Freeholder Gerald Thornton questioned the salary rate of part time collectors at $15 per hour, when certified nurses’ aides at Crest Haven Nursing Home “doing a job that’s pretty terrible” and earn $12 an hour, “And there is a guy standing there making more. Something is wrong.”
“It isn’t just that easy,” said O’Connor. “Raising that bridge is not that easy.”
“You can’t tell me guys are not watching TV,” Thornton responded.
O’Connor told Thornton, “Sit in the Middle Thorofare Bridge on a Saturday, there are boat opening, you have to stop traffic, then collect tolls. Sit up there for one afternoon weekend and see how intensive an operation it is.”
“I will go to the nursing home as soon as you have jobs open and tell the people they will take tolls and make $15 an hour,” Thornton said.
“I suggest you go to Middle Thorofare Bridge,” said O’Connor.
“These salaries seem somewhat high to me,” said Thornton.

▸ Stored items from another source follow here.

Simulation summary

Formula & Space group & Case & Functional & Result & lab value \\
\hline
Mn7Ni5Al4 & P-43m & (210) surface & r2SCAN & surface energy per unit area 1.9 J/m2 & - \\
silicon carbide & No. 61 & - & r2SCAN & calculated density 3.09 g/cm3; cohesive energy 6.35 eV atom⁻¹ & SiC (F-43m): cohesive energy = 6.48 eV per atom (with the zero-point energy taken out); SiC (phase not stated): density = 3.17 g/cm³ (293 K) \\
La2ThO5 & R-3m & - & r2SCAN & magnetization M 0.0 μ_B/atom & - \\
CuSi$_2$P$_3$ & No. 44 & - & r2SCAN & V/N 18 A^3/atom & - \\
Ba$_2$SrTa$_2$O$_5$N$_2$ & No. 139 & - & r2SCAN & V/N 15 A^3/atom & - \\
(001)-oriented monoclinic barium carbonate surface & - & - & r²SCAN+rVV10 & ionization energy 5.4 eV & - \\
MgAl2GeSb4 & I-42m & (211) surface & r²SCAN+rVV10 & surface energy per unit area 0.7 J/m2 & - \\
Zr13N14 & C2/m & - & r2SCAN & ΔE$_f$ -1.8 eV atom⁻¹ & - \\
RbAl$_3$Sb$_2$Te$_2$ & No. 119 & - & r²SCAN+rVV10 & ΔE$_f$ -0.6 eV atom⁻¹ & - \\
hcp zinc & No. 194 & no spin & r2SCAN & V/N 14 A^3/atom & Zn (P63/mmc): volume = 15.21 Å³/atom (diffraction) \\
1T-platinum ditelluride & - & - & r²SCAN+rVV10 & magnetization M 0.0 μ_B/atom & - \\
(114)-oriented Hf$_2$GaAl surface & No. 109 & - & r2SCAN & surface energy per unit area 2.0 J/m2 & - \\
In$_2$CrTe$_4$ & No. 5 & - & r2SCAN & V/N 35 A^3/atom & - \\
La$_3$Ge$_5$ & No. 189 & - & r²SCAN, from the Fermi surface & average unscreened plasma frequency 2.75 eV & - \\
Na4Ge2Se & Fd-3m & - & HSE06 & calculated smallest valence-to-conduction band separation at the same k-point 2.19 eV; calculated SOC-corrected band gap 2.09 eV & - \\
ZrMnNi$_4$ & No. 216 & - & r2SCAN & charge-current spin polarization P$_j$ (majority spin positive) -2 %; smallest principal value of the plasma frequency tensor 3.25 eV; plasma frequency maximized over polarization directions 3.25 eV; ρ × λ 15.5 10⁻¹⁶ Ω m²; ρλ along the best axis 15.5 10⁻¹⁶ Ω m²; (ρλ)_max (worst axis) 15.5 10⁻¹⁶ Ω m² & - \\
Pt$_{12}$Si$_5$P & No. 123 & - & r2SCAN & V/N 15 A^3/atom & - \\
Li15CuNi4(PO4)8 & P1 & - & r²SCANh & band gap calculated with the r2SCANh hybrid functional 2.37 eV; minimum direct gap minus fundamental gap from r2SCANh 0.00 eV & - \\
Hf2V2C3As & P63/mmc & - & PBEsol & ΔE$_f$ -0.8 eV atom⁻¹ & - \\
CaSc$_2$O & No. 129 & - & r2SCAN & ΔE$_f$ -1.5 eV atom⁻¹ & - \\
orthorhombic barium germanate & - & - & r2SCAN & calculated density 5.02 g/cm3; energy relative to competing phases 15 meV/atom; cohesive energy 5.37 eV atom⁻¹ & BaGeO3 (hexagonal): density = 4.73 g/cm³ \\
PtIn$_{14}$Ge$_6$S$_{28}$ & No. 2 & - & r²SCANh & V/N 23 A^3/atom & - \\
Ag$_{14}$As & No. 12 & - & r2SCAN & V/N 17 A^3/atom & - \\
(100)-oriented Tl$_3$CdBr$_2$Cl$_3$ surface & No. 12 & - & r²SCAN+rVV10 & ionization energy 5.7 eV & - \\
TlInS2 & R-3m & - & r2SCAN & magnetization M 0.0 μ_B/atom & - \\
(100)-oriented Li$_2$AgAs surface & No. 63 & - & r²SCAN+rVV10 & surface energy per unit area 0.6 J/m2 & - \\
FeSi-type osmium monosilicide & No. 198 & H at an interstitial site & r2SCAN & binding energy of a single interstitial H atom -1.57 eV; ΔV$_{rel}$(H_i) 3.7 Å^3 & - \\
NbTlB & No. 63 & - & r2SCAN & magnetization M 0.0 μ_B/atom & - \\
Ag$_4$Mg$_{14}$InSbTe$_{20}$ & No. 82 & - & HSE06 & calculated SOC-corrected band gap 0.47 eV & - \\
Lu$_2$Cu$_3$AlS$_6$ & No. 157 & - & r2SCAN & V/N 19 A^3/atom & - \\
monoclinic SnGaIn2HgP5 & P2_1, monoclinic & - & r²SCAN+rVV10 & ΔE$_f$ -0.2 eV atom⁻¹ & - \\
(010)-oriented bismuth antimonate surface & No. 52 & - & r2SCAN & ionization energy 5.6 eV & - \\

O’Connor said that the commission’s total number of employees, 35, was cut by 49 percent since 1997, when there were 69 employees whose salaries totaled $1.6 million to 2011 when payroll was $1.46 million, a 9 percent drop.
Freeholder Director Daniel Beyel added that the county had “talked with two companies” about possible ownership, but costs of fixing, replacing and maintaining the spans with diminishing revenues, but they were rejected.
Beyel said the bridges were operating at a deficit since revenues were not covering costs associated with replacement or maintenance costs.
Faced with alternatives, freeholders took no action to take over the commission.